* _Exercise instructions_
After reading the data below, copy out every line that contains the word "missed".

* _Records from a data source_
◇ ◇ ◇ ◇
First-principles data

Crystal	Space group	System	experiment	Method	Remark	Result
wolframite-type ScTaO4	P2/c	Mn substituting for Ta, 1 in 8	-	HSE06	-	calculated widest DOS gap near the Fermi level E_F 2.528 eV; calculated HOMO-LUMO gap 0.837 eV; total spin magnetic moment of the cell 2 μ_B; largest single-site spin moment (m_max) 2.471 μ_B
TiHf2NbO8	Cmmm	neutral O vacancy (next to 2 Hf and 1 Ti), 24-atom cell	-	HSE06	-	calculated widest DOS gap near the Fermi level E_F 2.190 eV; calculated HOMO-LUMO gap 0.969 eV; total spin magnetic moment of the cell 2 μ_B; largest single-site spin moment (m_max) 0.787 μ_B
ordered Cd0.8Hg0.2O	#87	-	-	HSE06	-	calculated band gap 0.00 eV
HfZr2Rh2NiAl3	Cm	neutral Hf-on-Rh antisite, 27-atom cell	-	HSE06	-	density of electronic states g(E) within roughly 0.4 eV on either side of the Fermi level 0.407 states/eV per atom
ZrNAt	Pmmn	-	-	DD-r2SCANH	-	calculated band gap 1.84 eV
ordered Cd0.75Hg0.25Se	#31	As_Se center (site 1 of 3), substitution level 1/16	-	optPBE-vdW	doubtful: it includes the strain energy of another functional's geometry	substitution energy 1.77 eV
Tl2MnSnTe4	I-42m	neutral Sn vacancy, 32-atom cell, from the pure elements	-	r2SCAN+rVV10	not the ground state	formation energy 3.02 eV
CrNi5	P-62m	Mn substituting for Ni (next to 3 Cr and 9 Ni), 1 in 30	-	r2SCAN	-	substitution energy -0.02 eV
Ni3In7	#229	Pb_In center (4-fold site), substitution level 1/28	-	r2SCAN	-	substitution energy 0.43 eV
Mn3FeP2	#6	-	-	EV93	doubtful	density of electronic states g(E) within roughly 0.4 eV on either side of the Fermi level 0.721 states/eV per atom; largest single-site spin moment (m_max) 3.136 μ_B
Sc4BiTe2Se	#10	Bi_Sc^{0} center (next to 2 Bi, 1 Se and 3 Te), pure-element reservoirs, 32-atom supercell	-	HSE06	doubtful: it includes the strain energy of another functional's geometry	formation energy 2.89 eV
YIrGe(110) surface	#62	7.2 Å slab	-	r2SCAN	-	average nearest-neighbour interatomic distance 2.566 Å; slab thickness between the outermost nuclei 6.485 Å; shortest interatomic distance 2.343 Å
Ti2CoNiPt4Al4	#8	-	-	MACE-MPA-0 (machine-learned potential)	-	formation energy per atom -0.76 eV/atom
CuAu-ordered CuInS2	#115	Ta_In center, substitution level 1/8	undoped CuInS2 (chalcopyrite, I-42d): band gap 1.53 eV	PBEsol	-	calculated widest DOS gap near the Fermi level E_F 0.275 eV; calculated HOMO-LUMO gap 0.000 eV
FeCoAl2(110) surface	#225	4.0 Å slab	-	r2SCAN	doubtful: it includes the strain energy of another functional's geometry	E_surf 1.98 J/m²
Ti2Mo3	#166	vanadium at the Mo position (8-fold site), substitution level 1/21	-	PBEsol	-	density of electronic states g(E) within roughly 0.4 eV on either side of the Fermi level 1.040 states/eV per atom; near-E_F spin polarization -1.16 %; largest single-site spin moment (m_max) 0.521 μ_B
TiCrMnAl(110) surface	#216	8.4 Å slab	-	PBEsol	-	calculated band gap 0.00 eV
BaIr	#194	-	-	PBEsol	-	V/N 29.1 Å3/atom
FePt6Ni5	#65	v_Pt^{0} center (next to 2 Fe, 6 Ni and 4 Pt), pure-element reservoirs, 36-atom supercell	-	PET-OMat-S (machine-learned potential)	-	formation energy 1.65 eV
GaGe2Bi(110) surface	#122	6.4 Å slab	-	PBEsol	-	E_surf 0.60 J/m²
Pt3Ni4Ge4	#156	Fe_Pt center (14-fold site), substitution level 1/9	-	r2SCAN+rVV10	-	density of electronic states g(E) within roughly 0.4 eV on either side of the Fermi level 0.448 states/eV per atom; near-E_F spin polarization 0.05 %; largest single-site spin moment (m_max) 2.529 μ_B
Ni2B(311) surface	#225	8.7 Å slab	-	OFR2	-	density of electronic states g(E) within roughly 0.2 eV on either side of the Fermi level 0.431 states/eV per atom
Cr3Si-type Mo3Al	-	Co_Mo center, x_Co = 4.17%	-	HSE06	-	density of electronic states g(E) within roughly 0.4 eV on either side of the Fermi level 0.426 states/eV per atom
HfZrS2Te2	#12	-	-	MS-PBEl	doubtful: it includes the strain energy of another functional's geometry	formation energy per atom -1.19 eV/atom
◇ ◇ ◇ ◇
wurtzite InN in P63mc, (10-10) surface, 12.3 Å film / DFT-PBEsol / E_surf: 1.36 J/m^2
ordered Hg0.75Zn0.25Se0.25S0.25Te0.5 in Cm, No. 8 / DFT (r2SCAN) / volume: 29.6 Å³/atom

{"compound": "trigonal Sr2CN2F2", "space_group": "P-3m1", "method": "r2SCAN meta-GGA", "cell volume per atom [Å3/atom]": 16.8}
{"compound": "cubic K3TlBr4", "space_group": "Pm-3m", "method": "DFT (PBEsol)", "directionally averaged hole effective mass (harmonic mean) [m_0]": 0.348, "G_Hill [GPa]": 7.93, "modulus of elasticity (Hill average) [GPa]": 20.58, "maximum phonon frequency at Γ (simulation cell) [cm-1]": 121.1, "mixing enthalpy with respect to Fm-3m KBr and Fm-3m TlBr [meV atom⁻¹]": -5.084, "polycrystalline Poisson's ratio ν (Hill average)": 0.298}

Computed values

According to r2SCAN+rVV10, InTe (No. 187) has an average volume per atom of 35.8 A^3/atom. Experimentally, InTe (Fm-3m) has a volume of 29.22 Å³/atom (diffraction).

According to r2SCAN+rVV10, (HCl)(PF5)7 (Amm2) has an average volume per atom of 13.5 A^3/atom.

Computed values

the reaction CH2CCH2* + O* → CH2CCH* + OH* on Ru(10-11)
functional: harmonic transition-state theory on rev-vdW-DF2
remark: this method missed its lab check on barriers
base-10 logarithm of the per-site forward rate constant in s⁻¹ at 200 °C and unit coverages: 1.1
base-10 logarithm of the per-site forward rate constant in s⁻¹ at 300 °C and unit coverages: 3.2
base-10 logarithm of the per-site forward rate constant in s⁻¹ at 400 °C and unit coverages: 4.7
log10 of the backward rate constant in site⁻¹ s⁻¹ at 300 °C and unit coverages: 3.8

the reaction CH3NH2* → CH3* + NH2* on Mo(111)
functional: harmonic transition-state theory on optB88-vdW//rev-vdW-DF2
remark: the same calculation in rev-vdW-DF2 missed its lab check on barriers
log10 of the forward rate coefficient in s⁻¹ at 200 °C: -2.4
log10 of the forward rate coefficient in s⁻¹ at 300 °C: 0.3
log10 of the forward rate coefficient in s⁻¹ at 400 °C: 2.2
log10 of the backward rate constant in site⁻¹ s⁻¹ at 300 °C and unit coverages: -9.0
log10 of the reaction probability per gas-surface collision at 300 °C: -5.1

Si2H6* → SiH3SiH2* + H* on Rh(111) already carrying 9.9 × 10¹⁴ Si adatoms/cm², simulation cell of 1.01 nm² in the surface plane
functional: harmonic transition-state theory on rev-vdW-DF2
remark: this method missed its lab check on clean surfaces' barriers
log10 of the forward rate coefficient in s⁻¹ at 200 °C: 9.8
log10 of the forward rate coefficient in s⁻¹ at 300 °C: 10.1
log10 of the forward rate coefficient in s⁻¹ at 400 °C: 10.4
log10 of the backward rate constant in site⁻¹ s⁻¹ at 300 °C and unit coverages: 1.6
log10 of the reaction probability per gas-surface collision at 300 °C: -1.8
◇ ◇ ◇ ◇
* _Reply_
remark: this method missed its lab check on barriers
remark: the same calculation in rev-vdW-DF2 missed its lab check on barriers
remark: this method missed its lab check on clean surfaces' barriers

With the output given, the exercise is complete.